Wills are seen as one of the most important documents someone can draw up in their lifetime, many people seek advice from a specialist qualified in the field of Private Client to ensure their will is appropriately drafted, accurately reflects their wishes, and is reviewed periodically.

The requirements of a valid will

In order to create a legally valid will, a person must have the necessary capacity and intention and observe the required formalities for the execution of the will.

The person making a valid will must be aged 18 or over, and must have the requisite mental capacity. They must understand:

  1. The nature of their act and its broad effects
  2. The extent of their property
  3. The ‘moral claims’ on their estate which they ought to consider – for example, the moral obligations parents might feel about providing for their children.

The person must also intend to make a will and also intend to make the specific will being currently created.

The will document itself must meet several requirements:

  1. The will must be in writing and signed by the person making it, in their presence and by their direction.
  2. It must be apparent that the person intended, by their signature, to give effect to the will.
  3. The signature must be witnessed. This means that the person making the will can either sign it in the presence of two or more people present at the same time or, if the witnesses were not present for the signature, the person making the will can acknowledge to their witnesses that it is their signature. The witnesses must then also sign the will.


When a person dies without making a valid will they are referred to as having died ‘intestate’. The rules of intestacy contained in the Administration of Estates Act 1925 are then imposed to establish who will be entitled to receive the proceeds of their estate.

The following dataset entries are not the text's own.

DFT results

At the ωB97M-V//r2SCAN+rVV10 level, 3-hexyne adsorbed on amorphous SiO2 with 4.1 OH per nm² (molecularly adsorbed at 0.69 per nm²) (remark: the same calculation in r2SCAN+rVV10 missed its lab check; one small patch, and a learned potential made the glass; the surface is metastable, as it has a lower form) shows an adsorption energy E_ads (negative = exothermic) of -0.86 eV.
According to RPBE//rev-vdW-DF2, CH3CHNCH3(ads) on IrAl(110) with Al/Ir termination (remark: the same calculation in rev-vdW-DF2 missed its lab check) has an E_ads (negative if bound) of -0.25 eV and an E_f [CH4(g)/NH3(g)/H2(g) reference] of 3.55 eV.
At the vdW-DF2 level, CH3 adsorbed on Ru(0001) precovered with 1 ML H in fcc hollows (molecularly adsorbed at 0.99 per nm²) (remark: not checked against measurements; at best metastable, as a reacted form is lower in r2SCAN+rVV10) shows an adsorption energy E_ads (negative = exothermic) of -0.90 eV.
At the rev-vdW-DF2//r2SCAN+rVV10 level, HF-adsorbed hydroxylated m-HfO2 (-111) surface, 2.3 bridging and 2.3 terminal OH groups/nm² (molecularly adsorbed at 0.76 per nm²) (remark: not checked against measurements; at best metastable, as a reacted form is lower in r2SCAN+rVV10) shows an adsorption energy E_ads (negative = exothermic) of -0.61 eV.
According to r2SCAN+rVV10//rev-vdW-DF2, SiCl3OC(CH3)(CHC(CH3)(O)) on the Co/Si termination of CoSi2(110) (remark: the same calculation in rev-vdW-DF2 missed its lab check; a lower, chelated state may have been missed) has an E_ads (negative if bound) of -2.21 eV and a formation energy referenced to gas-phase CH4, H2O, SiH4, HCl and H2 of 0.82 eV.
At the optB88-vdW//rev-vdW-DF2 level, AlHCl2 surface species on an Al3Ta(110) slab with aluminum termination (remark: the same calculation in rev-vdW-DF2 missed its lab check) shows an E_ads (negative if bound) of -2.14 eV and a reaction energy of formation from solid aluminum, gaseous HCl and gaseous H2 of -4.05 eV.
At the optB88-vdW//rev-vdW-DF2 level, Al(CH3)ClI adsorbed on Al-terminated θ-CuAl2(001) (remark: the same calculation in rev-vdW-DF2 missed its lab check) shows an E_ads (negative if bound) of -1.91 eV and a ΔEf (vs. Al(s), CH4(g), HCl(g), HI(g), H2(g)) of -3.55 eV.
At the RPBE-D3//r2SCAN+rVV10 level, Ti(NMe2)4 adsorbed on Si(100)-(2×1), with one H on each dimer atom (molecularly adsorbed at 0.85 per nm²) (remark: not checked against measurements) shows an adsorption energy E_ads (negative = exothermic) of -0.61 eV.
At the HSE06-D3//r2SCAN+rVV10 level, adsorption system of Co(CO)3(NO) on hydroxylated ZrO2(-111) (monoclinic phase), 4.5 bridging OH nm^-2 (molecularly adsorbed at 0.75 per nm²) (remark: not checked against measurements) shows an adsorption energy E_ads (negative = exothermic) of -0.68 eV.
According to rev-vdW-DF2, H2O adsorbed on TiN(111), with a full layer of NH in the places of the next N (coverage 1.08 per nm², intact) (remark: not checked against measurements; an idealized termination) has an adsorption energy E_ads (negative = exothermic) of -0.26 eV.
According to HSE06-D3//r2SCAN+rVV10, Cl2 adsorbed at the bare (110) facet of InP (molecularly adsorbed at 0.68 per nm²) (remark: the same calculation in r2SCAN+rVV10 missed its lab check; at best metastable, as a reacted form is lower in r2SCAN+rVV10) has an adsorption energy E_ads (negative = exothermic) of -0.45 eV.
According to rev-vdW-DF2//r2SCAN+rVV10, the HCHO adsorption complex on Si0.5Ge0.5(100)-(2x1) at an hydrogen coverage of one atom per dimer atom (molecularly adsorbed at 0.82 per nm²) (remark: not checked against measurements; one random arrangement of the alloy; at best metastable, as a reacted form is lower in r2SCAN+rVV10) has an adsorption energy E_ads (negative = exothermic) of -0.23 eV.
At the r2SCAN+rVV10//rev-vdW-DF2 level, CH3CHCH2 surface species on a TaSi2(10-12) slab with silicon termination (remark: the same calculation in rev-vdW-DF2 missed its lab check) shows an E_ads (negative if bound) of -1.23 eV and a formation energy (reference species: CH4(g), H2(g)) of 1.94 eV.
According to optB88-vdW//rev-vdW-DF2, CH2NH* on Mo(321) (remark: the same calculation in rev-vdW-DF2 missed its lab check) has an E_ads (negative if bound) of -2.58 eV and an E_f [CH4(g)/NH3(g)/H2(g) reference] of -0.23 eV.
At the vdW-DF2 level, hexafluorobutadiene adsorbed on bare Cu(111) (molecularly adsorbed at 1.14 per nm²) (remark: the same calculation in r2SCAN+rVV10 missed its lab check) shows an adsorption energy E_ads (negative = exothermic) of 0.15 eV.
At the r2SCAN+rVV10//rev-vdW-DF2 level, CO surface species on a Mo5Si3(110) slab with silicon termination (remark: the same calculation in rev-vdW-DF2 missed its lab check) shows an E_ads (negative if bound) of -1.72 eV and an E_f [CH4(g)/H2O(g)/H2(g) reference] of 1.36 eV.
At the rev-vdW-DF2 level, CH3C(CH2)OH on CsCl-structured RuSi(110), mixed Ru/Si termination (remark: this method missed its lab check) shows an E_ads (negative if bound) of -0.92 eV and an E_f [CH4(g)/H2O(g)/H2(g) reference] of 2.42 eV.
At the ωB97M-V//r2SCAN+rVV10 level, WF6 adsorbed on fluorinated β-Ga2O3(010), with 2.9 terminal F and 8.7 bridging F per nm² (coverage 0.73 per nm², intact) (remark: not checked against measurements; the surface is metastable, as it has a lower form) shows an adsorption energy E_ads (negative = exothermic) of -1.02 eV.
At the RPBE//rev-vdW-DF2 level, CH3* on Rh(211) (remark: the same calculation in rev-vdW-DF2 missed its lab check) shows an E_ads (negative if bound) of -1.88 eV and a formation energy (reference species: CH4(g), H2(g)) of 0.49 eV.
At the r2SCAN+rVV10//rev-vdW-DF2 level, AlF3(ads) on RhAl(110) with Al/Rh termination (remark: the same calculation in rev-vdW-DF2 missed its lab check) shows an E_ads (negative if bound) of -2.29 eV and a reaction energy of formation from solid aluminum, gaseous HF and gaseous H2 of -6.08 eV.
According to vdW-DF2, SiMe3Cl adsorbed on bare θ-TaN(0001), ending in Ta (molecularly adsorbed at 1.12 per nm²) (remark: the same calculation in r2SCAN+rVV10 missed its lab check; the surface is metastable, as it has a lower form; at best metastable, as a reacted form is lower in r2SCAN+rVV10) has an adsorption energy E_ads (negative = exothermic) of -0.42 eV.
According to r2SCAN+rVV10//rev-vdW-DF2, Mo(N(CH3)2)4 adsorbed on Si-terminated tetragonal MoSi2(112) precovered with 6.1 Cl per nm² (periodic surface cell of 1.65 square nanometres) (remark: the same calculation in rev-vdW-DF2 missed its lab check on clean surfaces; the surface itself rearranges; includes a transfer of charge that depends on the cell, and is probably overstated; the search may have missed a lower arrangement of the layer; may include a further rebuilding of the surface) has an E_ads (negative if bound) of -2.10 eV.
According to r2SCAN+rVV10//rev-vdW-DF2, CH3CH2CH3(ads) on CoAl(110) with Al/Co termination (remark: the same calculation in rev-vdW-DF2 missed its lab check; the slab's lower magnetic state isn't used) has an E_ads (negative if bound) of -0.43 eV and a formation energy (reference species: CH4(g), H2(g)) of 1.08 eV.
According to rev-vdW-DF2//r2SCAN+rVV10, bis(N,N'-diisopropylacetamidinato)nickel adsorbed on hydroxylated α-Al2O3(0001), with 15.3 bridging OH per nm² (coverage 0.73 per nm², intact) (remark: not checked against measurements) has an adsorption energy E_ads (negative = exothermic) of -1.14 eV.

The rules of intestacy operate in 3 situations:

  1. Where there is no will.
  2. Where there is a will but for some reason it is invalid.
  3. Where there is a will but it does not deal with all the deceased’s estate, i.e. what should happen to some of the deceased’s assets or property is not covered by the will. This is referred to as partial intestacy.

The distribution of an estate under the intestacy rules depends primarily on whether the deceased leaves a living spouse or has children. There is a strict legal framework which dictates the order in which relatives of the deceased may inherit. More information can be found here: https://www.gov.uk/inherits-someone-dies-without-will/

Property passing outside a will and intestacy rules

Some property can pass independently of the terms of a will or the intestacy rules. This includes:

  1. Joint property – Where property is held by more than one person on ‘joint tenancy’ basis, on the death of one party, their interest will pass automatically to the surviving joint tenant. This does not apply for joint property held as ‘tenants in common’.
  2. Insurance policies – A person may take out insurance and assign a beneficiary to benefit from the proceeds following their death. On the person’s death, the insurer will pay the proceeds to the assigned beneficiary and this then falls outside of the deceased’s estate. The same also may apply to some pension policies and property under certain kinds of trust.